Under a law giving him power to appoint lawyers, Missouri's lead public defender chose the governor to represent a poor client.



Missouri's lead public defender ordered Missouri Gov. Jay Nixon to represent a poor client in court, saying Nixon was responsible for ruinous budget cuts that have left the state's public defender system incapable of performing its duties.

Citing a state law that gives his office the power to "delegate the legal representation of any person to any member of the state bar of Missouri," Missouri State Public Defender System Director Michael Barrett assigned Nixon, a barred attorney, to defend a poor person in court in a letter released Wednesday.

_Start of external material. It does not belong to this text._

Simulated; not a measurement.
{"formula": "BaSnRuO6", "space_group": "P-31c", "property": "lattice thermal conductivity", "of": {"temperature_K": 300}, "method": {"name": "harmonic phonons by finite displacements in r²SCAN", "program": "Our DFT code for the forces and phonopy 4.13 for the interpolation, with our own scripts for the force constants and sums", "known_error": "In our tests of r²SCAN, 11 of 136 crystals with a measured structure had an imaginary mode, and in 7 crystals whose lowest mode was at 20i to 73i cm⁻¹, VASP's lay within 9 cm⁻¹ of it."}, "notes": ["Its magnetic state has less symmetry than its space group, as has any distortion that comes with it, which can split modes, and where it makes two kinds of one named point, the softer is listed.", "The values leave out spin–orbit coupling.", "The remaining notes are on the crystal's structure and ground state.", "The magnetic orders were compared without spin–orbit coupling, which is strong on Ru, and can change which is lowest.", "r²SCAN can choose the wrong magnetic order, or give one to a crystal that really has none."], "caution": "Some of these results are doubtful; see the notes after them.", "values": {"conductivity_W_per_m_K": null}, "structure": {"cell": {"a": 5.354, "c": 11.311}, "sites": [["Ba", "2b", 0, 0, 0], ["Sn", "2c", "1/3", "2/3", 0.25], ["Ru", "2d", "2/3", "1/3", 0.25], ["O", "12i", 0.0203, 0.4035, 0.6513]], "relaxed_in": "r²SCAN", "starting_structure": "a calculated one from the Alexandria database"}, "ground_state": {"method": "r²SCAN", "program": "our DFT code", "energy_above_hull_meV_per_atom": 86, "magnetic_order": "antiferromagnetic"}, "notes_on_the_results": {"notes": ["No conductivity was calculated, since the Boltzmann equation needs every phonon to be real.", "There are imaginary modes at 5 of the 6 wavevectors that were calculated. The lowest calculated mode is 64i cm⁻¹ at Γ. It has 86% of its kinetic energy on O, and moves the atoms mostly perpendicular to c. O moves furthest. So the crystal would distort at 0 K, unless zero-point motion prevents it. Heat can make such a structure stable, which harmonic phonons can't show.", "The remaining notes are on the crystal's structure and ground state.", "In its magnetic order, a distortion strains the crystal by up to 2.4% and shifts atoms by up to 0.06 Å, which is averaged out in the structure that is given.", "Without a U, the gap in r²SCAN of a compound with moments on an open d shell can be several times too narrow."]}, "run_times": {"this_property": ["Our DFT code, r²SCAN single point, 134 runs (spin-polarised): from 45 s (36 atoms, 120 k-points) to 5.0 min (72 atoms, 60 k-points) on 16 vCPUs, summing to 5.7 h.", "Our DFT code, PBEsol+U single point, 5 runs (36 atoms, 20 k-points, spin-polarised): 35 to 53 s each on 4 vCPUs (Intel Xeon), summing to 3.5 min.", "Our DFT code, PBEsol+U single point, 2 runs (36 atoms, spin-polarised): 25 s (72 k-points) and 70 s (96 k-points) on 16 vCPUs (Intel Xeon).", "Our DFT code, PBEsol+U search for the lowest filling of the orbitals (36 atoms, 4 k-points, spin-polarised, light settings): 95 s on 4 vCPUs (Intel Xeon).", "Our DFT code, PBEsol+U relaxation (36 atoms, 32 k-points, spin-polarised, 8 steps): 68 s on 16 vCPUs (Intel Xeon).", "Our DFT code, PBEsol+U single point with band energies, 2 runs (36 atoms, 72 k-points, spin-polarised): 35 s (bands at 10 k-points) and 82 s (bands at 94 k-points) on 16 vCPUs (Intel Xeon).", "Our DFT code, PBEsol+U DFPT permittivity and Born charges with their ground state (36 atoms, 72 k-points, further k-points of its own for the field's response, spin-polarised): 5.5 min on 16 vCPUs (Intel Xeon).", "phonopy, phonon spectrum and thermal properties from given force constants (18 atoms): 6 s on 4 vCPUs (AMD EPYC).", "phonopy, phonon density of states from given force constants (18 atoms): 3 s on 4 vCPUs (AMD EPYC).", "Together these used 94 vCPU-hours."]}}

"As of yet, I have not utilized this provision because it is my sincere belief that it is wrong to reassign an obligation placed on the state by the 6th and 14th Amendments to private attorneys who have in no way contributed to the current crisis," Barrett wrote. "However, given the extraordinary circumstances that compel me to entertain any and all avenues for relief, it strikes me that I should begin with the one attorney in the state who not only created this problem, but is in a unique position to address it."

Barrett said Nixon has repeatedly slashed the budget for indigent defense in Missouri. In July, the Missouri public defender system sued Nixon for withholding $3.5 million of a $4.5 million funding increase.

"This action comes even after the Civil Rights Division of the Department of Justice found that poor black children are being systematically deprived of their rights in Missouri due in large part to the lack of public defenders," Barrett continued. "Choosing in the wake of that report to further debilitate the very organization that ensures an equal system of justice only adds to the escalating sentiment that the poor and disenfranchised do not receive a fair shake in Missouri's criminal justice system."

A 2014 study by the American Bar Association found Missouri public defenders were overworked and spread too thin on too many cases, and Barrett estimated the state would need 289 more attorneys to meet the hours-per-case guidelines recommended by the ABA.

Instead, Barrett told the St. Louis Post-Dispatch the public defender system has 30 fewer attorneys than when the study took place, due to lack of funds. The Missouri public defender system's caseload has increased to about 82,000 cases this year, a 12 percent increase over the previous year, Barrett said.

Nixon's office did not immediately respond to a request for comment.